The usual rule applies: if the χ2 value at the appropriate degrees of freedom is equal to
or above the critical value listed on the table, then you reject the null hypothesis
that there is no statistically significant difference between the observed frequency
and the expected frequency.
Let's go through an example. Let's imagine that two candidates, Smith and Jones, are
running for election, and a sample of likely voters has been asked their views of the two
candidates. The results of the 200 voter sample are as follows (the first cell is for Smith,
the second cell is for Jones):
CANDIDATE PREFERNCE
Smith Jones Responses 110 90
Percentage 55% 45% of Respondents
We want to know if this sample is statistically different from a dead heat between Smith and
Jones. What would the null hypothesis be, expressed in percentage terms? 50% to 50%.
Thus, the sample would be split evenly, 100 votes for Smith, 100 votes for Jones.
In order to figure out 55% is statistically different from 50%, we perform the following
operation:
χ2 = Σ [ (observed frequency -- expected frequency)2 / (expected frequency) ]
χ2 = Σ [ (110 -- 100)2 / 100 ] + [ (90 -- 100)2 / 100 ]
χ2 = Σ [ (10)2 / 100 ] + [ (--10)2 / 100 ]
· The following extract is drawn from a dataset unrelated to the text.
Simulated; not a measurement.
{"material": "amorphous SiO₂/largely crystalline HfO₂ with an oxide layer of 50% Dy and 50% Zr, at 10.9×10¹⁴ cations/cm²", "family": "thinner and thicker dipole layers between amorphous silica and largely crystalline hafnia", "design": {"dopant": "Dy", "codopant": "Zr", "share": 50, "cations": 12}, "added_cations_1e14_per_cm2": {"Dy": 5.44, "Zr": 5.44}, "method": "Learned potentials made this structure. NEP89 quenched the two films, and PET-MAD relaxed them, and then, with every mass set to 25 u, melted the middle of the stack at 5000 K, held it at 3200 K for 4.5 ps, cooled it to 1400 K in 9 ps and then to 100 K, and relaxed it. r²SCAN in our DFT code at 500 eV (PAW, Γ point, dipole correction) then relaxed it for up to 12 steps, towards 0.12 eV/Å. Atoms tagged 0 stayed where the potentials put them, and those tagged 2 moved as one body. The undoped stacks' and crystalline oxides' values were calculated beforehand in our DFT code, with the same PAW files. A threshold shift is the vacuum step of a blank, which is the same stack with a layer of HfO₂, less this stack's. The learned potential is poor for open 4f shells, so it melted Y in place of Dy, and only the DFT relaxation tells the two apart. There Dy is trivalent, with its 4f electrons held in the core, so their levels are left out of the gap. The blank's layer has as many cations as this one. What HSE06 adds to the blank is taken from a blank with eight. No cell was tested for whether bonds still join the silica to the hafnia.", "check_against_measurements": "At this dose the method failed its check. With La, Al and Y, mean shifts from the blank were 0.37 V off, where predicting no shift gives 0.29, though the three came out in the measured order. From the stack with no layer, which wasn't the check's zero, they were 0.20 V off. The measured values were interpolated or scaled from other doses, and the other elements and quantities are unchecked at this one. Measured with Dy alone, in other stacks: about −0.25 V from a 1 nm cap, of which an unknown share reached the interface (Van Elshocht et al., Journal of Vacuum Science and Technology B 27, 209, 2009). No measured shift was compared for Zr.", "limits": "There is no silicon channel, gate metal or fixed charge, and the layer was put at the interface by hand. The potentials have no explicit long-range electrostatics. PET-MAD's energies favour large dipoles more than r²SCAN's do, so it probably exaggerates differences between layers. The slab's free faces can set its gap. The melt's height is fixed by an assumed volume for each oxide, which the added thickness mostly repeats.", "note": "This is one small glass. Its step scatters from glass to glass by 0.6 to 1.2 V, depending on the layer, so only the mean of many is a prediction. A state's shares are as our DFT code divides it among the atoms, and another division would give other shares.", "caution": "Some of these results are doubtful; see the notes after them.", "zero_of_the_shifts": "The blank only adds HfO₂ to HfO₂, which should shift nothing, yet its vacuum step lies 0.41 ± 0.05 V from that of the stack with no layer, for an unknown cause. So the zero of these shifts is unsure by about that much, and those from the blank were mostly more negative than the measured ones. This layer's mean shift is negative from the blank and positive from the stack with no layer, so the calculation doesn't show which way it moves a threshold.", "threshold_shift_of_all_cells_V": {"mean": -0.297, "standard_error": 0.068, "cells": 128, "mean_from_the_stack_with_no_layer": 0.113}, "r2SCAN": {"vacuum_step_hafnia_less_silica_eV": -0.608, "slab_gap_eV": 3.977, "highest_filled_state_shares": {"O": 0.95, "Si": 0.0, "Hf": 0.04, "Dy": 0.0, "Zr": 0.0}, "lowest_empty_state_shares": {"O": 0.32, "Si": 0.01, "Hf": 0.03, "Dy": 0.01, "Zr": 0.63}, "threshold_shift_V": -0.861, "largest_force_left_eV_per_angstrom": 0.171, "dopants": {"Dy": {"effective_coordination_number": 5.0, "oxygen_bond_angstrom": 2.244, "share_of_its_oxygens_on_Si": 0.38, "share_of_its_oxygens_on_Hf": 0.38}, "Zr": {"effective_coordination_number": 5.34, "oxygen_bond_angstrom": 2.087, "share_of_its_oxygens_on_Si": 0.28, "share_of_its_oxygens_on_Hf": 0.52}}, "Si_O_Si_bridges": 41, "oxygens_on_one_Si": 14, "O_O_bonds": 0}, "structure_from_the_learned_potentials": {"cell_angstrom": [10.5, 10.5, 31.0], "elements": "O O Si O O O O O O O Si O O O Si Si O O Si Si O O Si Si O O Si O Si Si O Si Si Si Si Si O Si Si O Si O Si O O O O O Si O O O O O O Si O O O O O O O Si O O Si O O O O O O Hf Hf Hf O O O Hf O O O O O Hf O O O Hf Hf Hf O O O Hf O O O O O Hf O O O O O O O Hf O O O O Hf O Hf O O Hf Hf O O O Hf O O O O O Hf O Hf Hf Hf Hf O Hf O O O Hf O Hf O Dy Zr O O O Dy O O Zr Zr O O O O Dy O Dy O Zr Dy O O O O O Zr Zr O O O O Dy", "tags": "101000101101001011110110100000111000111111111010111100001000001000010111221122212111221111121222212112122121221211111212211122222221111211122221111111111111111111111111111111111", "positions_angstrom": [[5.385, 7.478, 12.116], [10.096, 2.97, 6.32], [0.567, 9.804, 11.434], [10.276, 7.886, 8.443], [8.275, 9.634, 7.799], [0.673, 5.413, 7.561], [8.269, 4.755, 10.628], [6.567, 9.819, 5.655], [1.093, 6.337, 10.001], [4.647, 9.862, 12.214], [7.968, 6.648, 6.669], [7.292, 5.916, 12.948], [10.433, 0.871, 7.864], [6.603, 4.826, 8.661], [8.148, 5.71, 14.304], [10.237, 1.318, 6.309], [1.527, 7.885, 14.346], [7.62, 2.074, 13.05], [7.533, 1.87, 11.468], [1.518, 5.112, 10.954], [8.426, 7.992, 5.813], [3.67, 2.323, 11.442], [5.757, 5.919, 12.449], [3.906, 7.888, 8.219], [7.092, 5.784, 15.569], [9.047, 0.356, 5.685], [1.273, 0.52, 8.695], [5.052, 3.951, 6.839], [8.095, 9.594, 6.187], [8.754, 8.41, 8.751], [6.571, 2.805, 10.553], [4.311, 8.497, 11.401], [3.165, 2.711, 10.001], [2.573, 0.771, 6.155], [4.541, 2.48, 7.29], [5.128, 10.182, 6.32], [0.37, 8.276, 12.15], [2.736, 0.801, 15.813], [8.167, 9.621, 11.593], [7.799, 8.916, 13.003], [6.739, 4.383, 10.192], [0.883, 9.912, 9.844], [1.668, 7.423, 12.772], [2.669, 4.287, 10.168], [2.863, 8.04, 11.926], [2.347, 10.496, 7.591], [4.863, 5.194, 13.586], [4.578, 6.407, 8.07], [9.461, 3.7, 10.33], [0.274, 4.094, 11.186], [5.628, 5.172, 11.038], [9.068, 2.25, 10.928], [7.896, 7.128, 8.238], [5.435, 1.147, 7.002], [3.135, 2.264, 6.494], [9.962, 4.317, 7.282], [7.178, 0.313, 11.121], [4.354, 2.448, 8.896], [2.32, 7.533, 7.98], [6.473, 6.124, 6.312], [8.878, 5.3, 6.559], [1.109, 0.936, 5.474], [4.23, 8.43, 9.767], [0.96, 6.769, 8.455], [9.624, 3.639, 8.729], [4.681, 8.892, 7.205], [5.628, 5.337, 7.462], [1.872, 1.829, 9.459], [3.78, 10.468, 5.396], [8.441, 8.659, 10.31], [3.072, 5.854, 16.093], [9.606, 10.364, 11.881], [5.842, 5.684, 23.594], [7.096, 2.182, 25.175], [8.685, 4.053, 20.246], [6.149, 2.178, 21.424], [8.565, 5.686, 23.78], [5.842, 2.182, 23.593], [5.804, 0.433, 25.55], [2.896, 7.808, 16.145], [5.803, 7.439, 25.549], [1.989, 3.901, 21.856], [2.01, 0.438, 21.691], [10.078, 2.298, 19.982], [0.55, 3.934, 25.541], [9.681, 7.434, 24.068], [4.496, 9.158, 20.066], [1.908, 9.667, 19.569], [4.394, 7.904, 17.601], [3.459, 0.458, 20.154], [8.723, 0.626, 20.016], [7.098, 9.181, 25.175], [9.835, 9.006, 19.793], [3.317, 2.185, 23.789], [5.845, 9.179, 23.592], [9.679, 3.934, 24.067], [0.55, 0.434, 25.542], [1.884, 7.512, 21.306], [8.566, 9.183, 23.781], [4.693, 3.86, 21.956], [7.264, 7.388, 21.912], [4.429, 7.437, 24.079], [9.94, 7.532, 21.97], [8.246, 7.432, 25.598], [2.991, 3.934, 25.601], [7.186, 3.924, 21.734], [5.803, 3.936, 25.55], [2.05, 5.327, 19.765], [8.244, 3.934, 25.594], [1.841, 9.183, 25.175], [9.947, 3.948, 21.915], [0.549, 7.434, 25.542], [7.426, 5.675, 19.93], [4.102, 0.288, 14.999], [5.999, 5.671, 21.465], [6.891, 8.356, 19.648], [0.895, 2.178, 21.525], [0.592, 5.678, 23.586], [8.85, 4.26, 14.504], [1.843, 5.682, 25.174], [7.098, 5.684, 25.175], [4.68, 0.575, 21.826], [7.18, 0.256, 21.325], [9.907, 5.81, 20.083], [9.68, 0.435, 24.069], [3.314, 9.187, 23.789], [2.99, 0.435, 25.604], [3.315, 5.686, 23.788], [0.589, 2.182, 23.587], [8.246, 0.433, 25.597], [4.43, 0.435, 24.08], [9.93, 0.422, 21.81], [8.567, 7.336, 20.403], [0.786, 9.212, 21.422], [5.952, 8.989, 21.475], [4.431, 3.937, 24.078], [4.658, 0.32, 18.244], [3.382, 3.955, 20.386], [4.722, 7.36, 21.96], [0.591, 9.179, 23.587], [8.562, 2.183, 23.781], [1.843, 2.184, 25.174], [2.989, 7.434, 25.602], [0.86, 5.713, 21.444], [4.648, 7.672, 14.986], [7.832, 3.801, 16.541], [4.936, 5.632, 15.517], [9.194, 3.975, 18.185], [10.092, 0.62, 18.057], [4.64, 5.522, 19.947], [3.256, 7.265, 19.536], [6.76, 9.518, 16.193], [6.816, 1.81, 16.765], [8.443, 0.373, 16.608], [5.884, 9.242, 18.08], [9.206, 6.919, 14.414], [9.073, 0.121, 14.61], [2.215, 2.254, 19.761], [1.579, 0.138, 12.284], [5.816, 9.283, 14.2], [9.436, 2.22, 16.116], [0.381, 2.638, 17.936], [7.544, 2.304, 19.865], [9.807, 8.753, 14.363], [9.621, 2.126, 13.918], [2.102, 9.954, 16.559], [9.793, 8.965, 16.395], [1.75, 1.45, 14.698], [5.438, 4.091, 16.84], [7.668, 10.401, 18.458], [5.041, 2.236, 17.611], [0.608, 9.256, 17.993], [1.666, 7.588, 17.771], [4.806, 2.431, 19.729], [3.106, 2.005, 16.881], [1.706, 5.828, 12.426], [3.303, 1.006, 12.974]]}, "structure_after_r2SCAN": {"cell_angstrom": [10.5, 10.5, 31.0], "elements": "O O Si O O O O O O O Si O O O Si Si O O Si Si O O Si Si O O Si O Si Si O Si Si Si Si Si O Si Si O Si O Si O O O O O Si O O O O O O Si O O O O O O O Si O O Si O O O O O O Hf Hf Hf O O O Hf O O O O O Hf O O O Hf Hf Hf O O O Hf O O O O O Hf O O O O O O O Hf O O O O Hf O Hf O O Hf Hf O O O Hf O O O O O Hf O Hf Hf Hf Hf O Hf O O O Hf O Hf O Dy Zr O O O Dy O O Zr Zr O O O O Dy O Dy O Zr Dy O O O O O Zr Zr O O O O Dy", "tags": "101000101101001011110110100000111000111111111010111100001000001000010111221122212111221111121222212112122121221211111212211122222221111211122221111111111111111111111111111111111", "positions_angstrom": [[5.609, 7.655, 11.992], [10.096, 2.97, 6.32], [0.657, 9.769, 11.365], [10.276, 7.886, 8.443], [8.275, 9.634, 7.799], [0.673, 5.413, 7.561], [8.296, 4.782, 10.597], [6.567, 9.819, 5.655], [1.054, 6.342, 10.0], [4.641, 9.973, 12.067], [7.968, 6.648, 6.669], [7.516, 6.062, 12.793], [10.433, 0.871, 7.864], [6.603, 4.826, 8.661], [8.373, 5.695, 14.107], [10.237, 1.318, 6.309], [1.628, 7.851, 14.188], [7.625, 1.881, 13.066], [7.529, 1.855, 11.473], [1.535, 5.089, 10.88], [8.426, 7.992, 5.813], [3.634, 2.522, 11.416], [5.942, 6.105, 12.445], [3.906, 7.888, 8.219], [7.419, 5.806, 15.445], [9.047, 0.356, 5.685], [1.273, 0.52, 8.695], [5.052, 3.951, 6.839], [8.095, 9.594, 6.187], [8.754, 8.41, 8.751], [6.58, 2.847, 10.605], [4.411, 8.55, 11.336], [3.14, 2.758, 9.941], [2.573, 0.771, 6.155], [4.541, 2.48, 7.29], [5.128, 10.182, 6.32], [0.483, 8.234, 12.015], [2.855, 0.916, 15.634], [8.251, 9.634, 11.525], [7.968, 8.965, 12.961], [6.748, 4.428, 10.214], [0.998, 9.855, 9.79], [1.767, 7.362, 12.632], [2.636, 4.328, 9.977], [3.032, 7.933, 11.88], [2.347, 10.496, 7.591], [5.16, 5.536, 13.708], [4.578, 6.407, 8.07], [9.468, 3.714, 10.325], [0.314, 4.055, 11.152], [5.692, 5.257, 11.089], [9.067, 2.295, 10.994], [7.896, 7.128, 8.238], [5.435, 1.147, 7.002], [3.135, 2.264, 6.494], [9.962, 4.317, 7.282], [7.234, 0.304, 11.038], [4.354, 2.448, 8.896], [2.32, 7.533, 7.98], [6.473, 6.124, 6.312], [8.878, 5.3, 6.559], [1.109, 0.936, 5.474], [4.255, 8.478, 9.717], [0.96, 6.769, 8.455], [9.624, 3.639, 8.729], [4.681, 8.892, 7.205], [5.628, 5.337, 7.462], [1.859, 1.83, 9.463], [3.78, 10.468, 5.396], [8.438, 8.603, 10.3], [3.307, 5.91, 15.73], [9.697, 10.38, 11.677], [6.227, 5.596, 23.23], [7.482, 2.094, 24.812], [9.073, 3.971, 19.917], [6.526, 2.088, 21.06], [8.95, 5.599, 23.417], [6.228, 2.095, 23.23], [6.19, 0.346, 25.186], [3.05, 7.82, 15.758], [6.188, 7.351, 25.186], [2.384, 3.847, 21.514], [2.411, 0.344, 21.409], [10.476, 2.237, 19.622], [0.935, 3.847, 25.178], [10.066, 7.347, 23.705], [4.893, 9.095, 19.64], [2.202, 9.702, 19.251], [5.013, 7.466, 17.236], [3.802, 0.385, 19.827], [9.102, 0.558, 19.688], [7.484, 9.093, 24.812], [10.166, 8.943, 19.466], [3.702, 2.098, 23.426], [6.23, 9.092, 23.228], [10.065, 3.847, 23.704], [0.936, 0.346, 25.179], [2.267, 7.454, 20.927], [8.952, 9.096, 23.418], [5.08, 3.749, 21.584], [7.642, 7.314, 21.576], [4.814, 7.35, 23.716], [10.331, 7.447, 21.612], [8.632, 7.345, 25.235], [3.377, 3.847, 25.238], [7.569, 3.837, 21.388], [6.189, 3.849, 25.187], [2.449, 5.254, 19.419], [8.629, 3.847, 25.23], [2.227, 9.096, 24.811], [10.348, 3.862, 21.56], [0.935, 7.347, 25.179], [7.808, 5.592, 19.596], [4.327, 0.687, 14.875], [6.39, 5.58, 21.111], [7.262, 8.25, 19.305], [1.288, 2.106, 21.179], [0.978, 5.591, 23.222], [8.969, 4.189, 14.202], [2.228, 5.595, 24.81], [7.484, 5.597, 24.811], [5.067, 0.468, 21.464], [7.56, 0.165, 20.986], [10.297, 5.732, 19.731], [10.065, 0.348, 23.706], [3.7, 9.099, 23.426], [3.376, 0.348, 25.241], [3.7, 5.598, 23.424], [0.975, 2.095, 23.224], [8.631, 0.346, 25.233], [4.816, 0.348, 23.717], [10.319, 0.356, 21.445], [8.938, 7.249, 20.07], [1.171, 9.147, 21.093], [6.329, 8.911, 21.113], [4.816, 3.849, 23.714], [4.894, 0.18, 17.769], [3.761, 3.859, 20.037], [5.085, 7.279, 21.552], [0.977, 9.092, 23.224], [8.948, 2.096, 23.417], [2.229, 2.096, 24.81], [3.374, 7.347, 25.239], [1.25, 5.645, 21.086], [4.743, 8.07, 14.762], [8.055, 3.764, 16.307], [5.278, 5.85, 15.722], [9.507, 3.93, 17.864], [10.367, 0.568, 17.733], [5.048, 5.404, 19.589], [3.699, 7.14, 19.237], [7.076, 9.5, 15.89], [7.048, 1.767, 16.436], [8.69, 0.367, 16.349], [6.221, 9.129, 17.762], [9.535, 6.795, 14.206], [9.43, 0.107, 14.413], [2.621, 2.155, 19.521], [1.64, 0.072, 12.272], [5.986, 9.569, 13.998], [9.646, 2.219, 15.852], [0.681, 2.582, 17.537], [7.939, 2.223, 19.543], [9.975, 8.681, 14.231], [9.801, 2.109, 13.669], [2.308, 9.965, 16.207], [10.002, 8.848, 16.218], [1.846, 1.568, 14.54], [5.645, 4.064, 16.663], [7.928, 10.349, 18.172], [5.228, 2.105, 17.202], [0.902, 9.216, 17.729], [2.112, 7.643, 17.547], [5.181, 2.289, 19.328], [3.095, 2.042, 16.803], [1.783, 5.764, 12.352], [3.345, 1.098, 12.847]]}, "notes_on_the_results": {"known_limit": "Where our DFT code holds a lanthanide's 4f shell in the core, it uses pslibrary's PAW files with an added f projector. That projector was set by agreement with VASP, so a repeat in VASP isn't wholly independent. "}, "run_times": ["melt and quench of 2 cells with the learned potential PET-MAD, 64 runs (177 atoms): 2,281 to 5,021 s each on 4 vCPUs (AMD EPYC, Intel Xeon).", "r²SCAN relaxation in our DFT code, 128 runs (177 atoms): 111 to 1,542 s each on 16 vCPUs (AMD EPYC, Intel Xeon).", "HSE06 single point in our DFT code, 4 runs (177 atoms): 526 to 774 s each on 16 vCPUs (AMD EPYC)."]}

χ2 = Σ [ 100 / 100 ] + [ 100 / 100 ]
χ2 = Σ [ 1 ] + [ 1 ]
χ2 = 2
One rule of thumb for χ2: it can never be less than zero, since we're squaring the observed
frequency minus the expected frequency.
We find the degrees of freedom by subtracting 1 from the number of categories. Thus, 2 -- 1
= 1.
Next, we need to turn to the table of critical values for the Chi-square test in the ***
I book, on page 168. Yet, unlike with the other statistical tests we have conducted
this semester, we won't need this table for our Chi-square tests to figure out the critical
value at which we decide to accept or reject the null hypothesis. This is because the degrees
of freedom for all of the Chi-square tests we will conduct in this course will all be
the same: df=1. We will use the .05 "Area to the right of critical value" as the correct
column and the critical value we will always use is 3.841. This you can memorize if you
wish: 3.841.
3.841.
If the calculated Chi-square is less than 3.841, we accept the null hypothesis. If the
calculated value is equal to or greater than the critical value, then we reject the null
hypothesis. Since 2 is less than 3.841, we accept the null hypothesis and conclude that
the observed frequency of support for Smith is not statistically different from the observed
frequency of support for Jones.
We will find that our results for the Chi-square test are highly dependent on the size of the
sample. Let's change our example around a bit to demonstrate this. Let's keep the percentage
of support for Smith and Jones the same as before, 55% supporting Smith, 45% supporting
Jones in the pre-election survey. However, we will change the sample size from 200 to
1000. Let's see what happens.
CANDIDATE VOTE INTENTION Smith Jones
Responses 550 450
Percent of 55% 45% Respondents
χ2 = Σ (observed frequency -- expected frequency)2 / (expected frequency)
χ2 = Σ [ (550 -- 500)2 / 500 ] + [ (500 -- 550)2 / 500 ]
χ2 = Σ [ (50)2 / 500 ] + [ (--50)2 / 500 ]
χ2 = Σ [ 2500 / 500 ] + [ 2500 / 500 ]
χ2 = Σ [ 5 ] + [ 5 ]
χ2 = 10
And with 1 degree of freedom, clearly 10 is larger than 3.841 (the critical value), so
we reject the null hypothesis now, and conclude that there is a statistically significant
difference between Smith and Jones. Smith is statistically ahead of Jones. The moral
of the story is: the larger the sample size, the better the opportunity to find statistical
significance.
We conclude this presentation of the two-cell Chi-square test.